What is Mothering Resilience?
Resilience simply defined is the ability to respond & adapt to the events of life. It’s our ability to stay up when life tries to knock us down & when knocked down allows us to efficiently & fully recover.
Mothering resilience is…
…feeling grounded & centered, connected with the Earth & with Inner Wisdom & able to respond & adapt to the unexpected, unpredictable & uncertain.
…feeling nourished by nutrition, breath, rest, movement & Nature – supporting strength, energy & vitality to be fully engaged with the experiences of life.
…understanding & embodying the experience of a regulated nervous system with the capacity to experience deep calm & relaxation & to healthfully respond to all life brings – the joyous & the challenging.
…being connected with, supported by & cared for within a diverse & inclusive community – a community that holds & nurtures you, so you can continue holding & nurturing your family in your most aligned way.
Cultivating mothering resilience does not…
…prevent the unplanned/unexpected
…create certainty & predictability in our external circumstances or experiences
…or prevent us from experiencing challenging emotions
…supports us in experiencing more steadiness & calm
…resources us to be with what’s challenging & feel fully supported
…& ensures we recover more fully & efficiently when the unexpected knocks us down.
When we cultivate our mothering resilience, it doesn’t mean the storms of life won’t blow through, but we’ll have what we need to respond & adapt, with more calm, confidence & energy.
What prevents women from cultivating mothering resilience?
Before we were born, we were encoded with the instructions, the stories that our culture created about how good mothers approach their role:
- Stay in your head. Figure it out. Everything you need to know is outside of you. Keep searching.
- Perpetually give. Never rest. Put everyone you care for ahead of yourself.
- Live in individual households, separate from extended family.

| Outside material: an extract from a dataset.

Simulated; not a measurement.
{"material": "Fm-3m Al(110) on P-6m2 InSe(0001)", "family": "metals on semiconductors and insulators", "design": {"substrate": "InSe P-6m2", "film": "Al", "fit": 1}, "method": "One abrupt interface between two stoichiometric slabs in vacuum, at 0 K, with the film strained to the substrate. Indices are on the axes of each space group's standard setting. Each crystal was relaxed beforehand in r²SCAN+rVV10 in VASP. The learned potential PET-MAD ranked its faces and endings, and with D3 chose the arrangement, and but for magnetic metals and some other magnets set the film's thinning and inner displacements and each slab's far face, which DFT holds as they are. r²SCAN+rVV10 in our DFT code (PAW, 480 eV, dipole correction) relaxed up to 6 Å on each side of the interface, and the same atoms of each slab alone, for up to three pairs of endings. The values are those of the pair with the highest work of separation less the cost of its two cuts, which is the potential's less what the bare slabs gain in DFT. Band edges are those of the unstrained bulk crystals in HSE06, plus any spin–orbit shift from r²SCAN in VASP, lined up by the atoms' potentials in each slab's middle, and followed to the interface along any field there.", "check_against_measurements": {"summary": "The barriers were compared with published measurements on 249 pairs, whatever face was measured and with a pair's two barriers related by its measured gap, and were 0.45 eV off for electrons and 0.53 for holes (root mean square), with the largest misses on wide gaps. Their differences between two substrates under one metal beat predicting none, though for electrons only narrowly without the gaps of over 5 eV, but those between two metals on one substrate didn't: they were 0.44 eV off against 0.38, though 70% of those measured at 0.2 eV or more had the right sign. The works were compared with those of 62 pairs, mostly from liquid drops on ceramics or glass and then raised by 28% (the median by which the solid metals' calculated surface energies exceed their liquids' measured surface tensions), and were 0.76 J/m² too high on average, most of all on nitrides, SiC and diamond, and their differences were worse than predicting none (1.04 against 0.54 J/m²). The dipole is unchecked. Where two metals' barriers were calculated to differ by 0.65 eV or more, the measured difference was typically a third of that, so a ranking of metals is the calculation's, and may not hold in real contacts. The 25 electron barriers that were calculated at 0.6 eV or less, with 1.5 eV or more for holes, were 0.5 eV too low on average. About a fifth of the library was added after this comparison: most of its magnets, ordered alloys and semimetals, every crystal of over 24 atoms, and those with Pr, Nd or a noble gas. Eleven electron barriers with those metals, seven of them Cr's, were then 0.77 eV off, or 0.43 without Cr on BN, which was 2.2 eV too low. Three more were stopped unfinished.", "properties": {"electron barrier": {"bar": "missed, with an error in a change of substrate of 0.63 eV, against a bar of 0.40 and 1.31 for predicting no change", "least_change_taken_as_resolved": "0.65 eV"}, "hole barrier": {"bar": "missed, with an error in a change of substrate of 0.80 eV, against a bar of 0.40 and 1.71 for predicting no change", "least_change_taken_as_resolved": "0.8 eV"}}, "failed": {"a barrier's change between two metals on one substrate": "an error of 0.44 eV, against a bar of 0.40 and 0.38 for predicting no change", "work of separation": "an error in a change of 1.04 J/m², against a bar of 0.45 and 0.54 for predicting no change"}}, "known_limit": "Against measurements of liquid metals on crystals with a gap, this method's works of separation did worse than predicting no change. They are those of ideal, clean faces, and can be many times the measured ones, above all on diamond, SiC and nitrides.", "warnings": ["Nothing tests how far the two crystals would react in time, or whether this interface could be grown. Other faces, endings or oxygen contents can give very different values."], "caution": "Some of these results are doubtful; see the notes after them.", "substrate": {"formula": "InSe", "space_group": "P-6m2", "lattice_lengths_A": [4.026, 4.026, 16.891], "face": "(0001)", "cells_in_the_ending": 1, "outer_planes_before_relaxing": "Se, In at 1.3 Å", "on_the_relaxed_bare_face": "each element's outermost atom lies at a depth of 0.0 Å for Se and 1.3 Å for In", "hse06_gap_eV": 1.1, "r2scan_rvv10_gap_without_spin_orbit_coupling_eV": 0.79, "spin_orbit_coupling_included": true, "bare_ionisation_energy_eV": 5.66, "bare_electron_affinity_eV": 4.56}, "film": {"formula": "Al", "space_group": "Fm-3m", "lattice_lengths_A": [3.978, 3.978, 3.978], "face": "(110)", "cells_in_the_ending": 1, "outer_planes_before_relaxing": "Al, Al at 1.4 Å, Al at 2.8 Å", "note": "The lattice lengths are the unstrained crystal's, and the bare levels the strained film's.", "bare_work_function_eV": 4.23}, "fit": "5 cells of Al(110) on 4 of InSe(0001), with [001] along [11-20], in 56.1 Å² and 109 atoms; the film is strained by +1.2% and −0.8% in the plane and +0.0% along its normal", "values": {"electron_barrier_eV": -0.26, "hole_barrier_eV": 1.36, "work_of_separation_J_per_m2": 0.33, "shortest_distance_across_A": 2.85, "interface_dipole_eV": -0.08}, "standard_errors": {"electron_barrier_eV": 0.26, "hole_barrier_eV": 0.26, "interface_dipole_eV": 0.26}, "definitions": {"electron_barrier_eV": "The substrate's conduction edge less the Fermi level.", "hole_barrier_eV": "The Fermi level less the substrate's valence edge.", "work_of_separation_J_per_m2": "The energy to part the interface into two relaxed slabs, with the film still strained.", "shortest_distance_across_A": "The shortest distance between an atom of the substrate and one of the film.", "interface_dipole_eV": "How far joining raises the film's levels against the substrate's, from where a common vacuum level puts them.", "standard_errors": "Rough allowances for tied endings, a field in a slab, charge in r²SCAN's bands or a semimetal's gap on the k-mesh. They aren't statistical, and leave out the method's own error."}, "search": ["the learned potential PET-MAD, with D3's dispersion, relaxed 32 placings, and has a work of separation of 0.49 J/m² for this one", "InSe ends, before relaxing and in one cell of its face, in Se, In at 1.3 Å"], "other_endings": [], "bonding": "shortest distance across 2.85 Å (Al–Se, the film's atom first); contacts within 1.17 times their covalent radii and 0.7 Å of both atoms' shortest: none", "structure": {"cell_A": [[4.026, 0.0, 0.0], [0.0, 13.946, 0.0], [0.0, 0.0, 57.6]], "symbols": "Se In In Se Se In In Se Se In In Se Se In In Se Se In In Se Se In In Se Se In In Se Se In In Se Se In In Se Se In In Se Se In In Se Se In In Se Se In In Se Se In In Se Se In In Se Se In In Se Al Al Al Al Al Al Al Al Al Al Al Al Al Al Al Al Al Al Al Al Al Al Al Al Al Al Al Al Al Al Al Al Al Al Al Al Al Al Al Al Al Al Al Al Al", "substrate_atoms": 64, "positions_from_the_learned_potential_A": [[0.0, 0.01, 6.53], [0.0, 2.33, 7.8], [0.0, 2.32, 10.59], [0.0, 0.0, 11.86], [2.01, 1.16, 14.98], [0.0, 0.0, 16.25], [0.0, 0.0, 19.04], [2.01, 1.16, 20.31], [0.0, 0.0, 23.43], [0.0, 2.32, 24.7], [0.0, 2.32, 27.48], [0.0, 0.0, 28.75], [2.01, 1.16, 31.87], [4.03, 13.94, 33.13], [0.02, 0.01, 35.96], [2.03, 1.14, 37.32], [2.02, 3.49, 6.53], [2.02, 5.82, 7.8], [2.01, 5.81, 10.59], [2.01, 3.49, 11.86], [0.0, 4.65, 14.98], [2.01, 3.49, 16.25], [2.01, 3.49, 19.04], [0.0, 4.65, 20.31], [2.01, 3.49, 23.43], [2.01, 5.81, 24.7], [2.01, 5.81, 27.48], [2.01, 3.49, 28.75], [0.0, 4.65, 31.87], [2.01, 3.49, 33.13], [2.05, 3.44, 35.96], [0.04, 4.69, 37.27], [0.0, 6.98, 6.53], [0.0, 9.3, 7.8], [0.0, 9.3, 10.59], [0.0, 6.97, 11.86], [2.01, 8.14, 14.98], [0.0, 6.97, 16.25], [0.0, 6.97, 19.04], [2.01, 8.14, 20.31], [0.0, 6.97, 23.43], [0.0, 9.3, 24.7], [0.0, 9.3, 27.48], [0.0, 6.97, 28.75], [2.01, 8.14, 31.87], [4.02, 6.98, 33.12], [3.99, 6.99, 35.92], [1.96, 8.09, 37.32], [2.02, 10.47, 6.53], [2.02, 12.79, 7.8], [2.01, 12.78, 10.59], [2.01, 10.46, 11.86], [0.0, 11.62, 14.98], [2.01, 10.46, 16.25], [2.01, 10.46, 19.04], [0.0, 11.62, 20.31], [2.01, 10.46, 23.43], [2.01, 12.78, 24.7], [2.01, 12.78, 27.48], [2.01, 10.46, 28.75], [0.0, 11.62, 31.87], [2.01, 10.46, 33.12], [2.03, 10.36, 35.92], [0.02, 11.54, 37.25], [0.39, 8.13, 51.07], [2.4, 9.53, 49.76], [0.39, 8.14, 48.29], [2.4, 9.54, 46.92], [0.39, 8.15, 45.48], [2.4, 9.52, 44.05], [0.38, 8.14, 42.65], [2.41, 9.54, 41.16], [0.43, 8.13, 39.87], [0.39, 10.92, 51.07], [2.4, 12.32, 49.76], [0.39, 10.93, 48.29], [2.4, 12.33, 46.92], [0.39, 10.93, 45.48], [2.4, 12.3, 44.07], [0.4, 10.91, 42.68], [2.39, 12.3, 41.2], [0.36, 10.96, 39.85], [0.39, 13.71, 51.07], [2.4, 1.16, 49.76], [0.39, 13.72, 48.29], [2.4, 1.17, 46.92], [0.39, 13.72, 45.48], [2.4, 1.17, 44.1], [0.38, 13.69, 42.76], [2.4, 1.16, 41.35], [0.39, 13.75, 40.05], [0.39, 2.55, 51.07], [2.4, 3.95, 49.76], [0.39, 2.56, 48.29], [2.4, 3.96, 46.92], [0.39, 2.57, 45.48], [2.4, 3.98, 44.07], [0.38, 2.59, 42.75], [2.39, 3.96, 41.2], [0.38, 2.51, 40.03], [0.39, 5.34, 51.07], [2.4, 6.74, 49.76], [0.39, 5.35, 48.29], [2.4, 6.75, 46.92], [0.39, 5.36, 45.48], [2.4, 6.76, 44.05], [0.4, 5.37, 42.68], [2.41, 6.72, 41.16], [0.37, 5.3, 39.86]], "relaxed_positions_A": [[0.0, 0.01, 6.53], [0.0, 2.33, 7.8], [0.0, 2.32, 10.59], [0.0, 0.0, 11.86], [2.01, 1.16, 14.98], [0.0, 0.0, 16.25], [0.0, 0.0, 19.04], [2.01, 1.16, 20.31], [0.0, 0.0, 23.43], [0.0, 2.32, 24.7], [0.0, 2.32, 27.48], [0.0, 0.0, 28.75], [2.01, 1.16, 31.87], [4.03, 13.95, 33.13], [0.02, 0.02, 35.91], [2.03, 1.15, 37.23], [2.02, 3.49, 6.53], [2.02, 5.82, 7.8], [2.01, 5.81, 10.59], [2.01, 3.49, 11.86], [0.0, 4.65, 14.98], [2.01, 3.49, 16.25], [2.01, 3.49, 19.04], [0.0, 4.65, 20.31], [2.01, 3.49, 23.43], [2.01, 5.81, 24.7], [2.01, 5.81, 27.48], [2.01, 3.49, 28.75], [0.0, 4.65, 31.87], [2.01, 3.49, 33.13], [2.03, 3.47, 35.93], [0.02, 4.69, 37.21], [0.0, 6.98, 6.53], [0.0, 9.3, 7.8], [0.0, 9.3, 10.59], [0.0, 6.97, 11.86], [2.01, 8.14, 14.98], [0.0, 6.97, 16.25], [0.0, 6.97, 19.04], [2.01, 8.14, 20.31], [0.0, 6.97, 23.43], [0.0, 9.3, 24.7], [0.0, 9.3, 27.48], [0.0, 6.97, 28.75], [2.01, 8.14, 31.87], [4.03, 6.98, 33.12], [4.01, 7.01, 35.89], [2.0, 8.13, 37.24], [2.02, 10.47, 6.53], [2.02, 12.79, 7.8], [2.01, 12.78, 10.59], [2.01, 10.46, 11.86], [0.0, 11.62, 14.98], [2.01, 10.46, 16.25], [2.01, 10.46, 19.04], [0.0, 11.62, 20.31], [2.01, 10.46, 23.43], [2.01, 12.78, 24.7], [2.01, 12.78, 27.48], [2.01, 10.46, 28.75], [0.0, 11.62, 31.87], [2.01, 10.46, 33.12], [2.03, 10.42, 35.9], [0.01, 11.59, 37.2], [0.38, 8.12, 51.27], [2.4, 9.52, 49.97], [0.38, 8.13, 48.5], [2.39, 9.53, 47.13], [0.38, 8.14, 45.69], [2.4, 9.52, 44.21], [0.38, 8.13, 42.79], [2.4, 9.53, 41.28], [0.4, 8.14, 39.99], [0.38, 10.91, 51.27], [2.4, 12.31, 49.97], [0.38, 10.92, 48.5], [2.39, 12.32, 47.13], [0.38, 10.92, 45.69], [2.4, 12.31, 44.22], [0.39, 10.91, 42.79], [2.39, 12.31, 41.29], [0.37, 10.94, 39.97], [0.38, 13.7, 51.27], [2.4, 1.15, 49.97], [0.38, 13.71, 48.5], [2.39, 1.16, 47.13], [0.38, 13.71, 45.69], [2.39, 1.16, 44.24], [0.38, 13.7, 42.84], [2.39, 1.16, 41.39], [0.38, 13.74, 40.09], [0.38, 2.54, 51.27], [2.4, 3.94, 49.97], [0.38, 2.55, 48.5], [2.39, 3.95, 47.13], [0.38, 2.56, 45.69], [2.4, 3.96, 44.22], [0.38, 2.57, 42.84], [2.39, 3.96, 41.29], [0.38, 2.53, 40.08], [0.38, 5.33, 51.27], [2.4, 6.73, 49.97], [0.38, 5.34, 48.5], [2.39, 6.74, 47.13], [0.38, 5.35, 45.69], [2.4, 6.75, 44.21], [0.39, 5.36, 42.8], [2.4, 6.73, 41.28], [0.37, 5.33, 39.97]], "largest_force_eV_per_A": 0.022}, "notes_on_the_results": {"warnings": ["The Fermi level has reached r²SCAN's own conduction band, whose carriers hold it back, so the barriers are less sure. The edges are read just behind the relaxed atoms.", "A negative barrier's size isn't reliable, since the edges were corrected after the charge had settled, and the k-mesh misses the band's extremum. It means that there is little or no barrier, and that the other is about the gap."]}, "run_times": ["structure search with the learned potential PET-MAD and D3 (109 atoms): 151 s on 16 vCPUs (AMD EPYC).", "r²SCAN+rVV10 potentials and edges of a bulk crystal in our DFT code (8 atoms): 7 s on 16 vCPUs (AMD EPYC).", "HSE06 band edges of a bulk crystal in our DFT code (8 atoms): 10 s on 16 vCPUs (AMD EPYC).", "r²SCAN+rVV10 relaxation of a slab in our DFT code, 3 runs (45 to 109 atoms): 40 to 298 s each on 16 vCPUs (AMD EPYC, Intel Xeon).", "r²SCAN+rVV10 single point of a slab in our DFT code, 3 runs (45 to 109 atoms): 26 to 203 s each on 16 vCPUs (Intel Xeon)."]}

- Be independent. Do it all yourself. Don’t rely on anyone else, except your partner (if you have one!). Feel guilt & shame when you ask for help.
- Keep striving to be a good mother, a good partner, a good daughter, a good woman. (And guess who defined what ‘good’ means? That same cultural programming. And it’s an impossible goal to attain – every time we get close the standards change.)
How do we know our mothering resilience needs to be nourished?
Remember that depletion, anxiety & overwhelm mentioned above? Those are all signs, along with experiences of:
- Always being in your head, trying to figure things out
- Uncertainty & unpredictability making things worse
- Touched out
- Craving more nourishing support & connection – feeling disconnected/alone, even when you have support
- Frustration, anger (often towards those we love most, triggering shame & thoughts of “I shouldn’t feel this way”)
- Difficulty slowing down, resting, sleeping well
How do we cultivate mothering resilience?
Nature has the wisdom to guide us back to ourselves & to cultivate resilience, allowing us to experience more calm, connection, energy & community.
Nature shows us that trees are more resilient (especially in stormy weather) when they…
- are rooted more deeply & widely in the Earth
- take in nutrients from their environment through sunlight, air, water & Earth, improving their health & strength
- have trunks & branches that show flexibility & responsiveness
- are in groups that are diverse in age & species
- are regularly tended to
We cultivate mothering resilience…
…with grounding practices that support our connection with the Earth & our Inner Wisdom – the most accurate guide on our mothering journeys
…by nurturing our bodies through time in Nature, breath, hydration, nutrition & movement
…with practices that support the capacity & regulation of the nervous system, enhancing calm & healthy responsiveness to life
…by gathering & supporting one another in diverse & inclusive communities
…by being cared for & tended to, in community.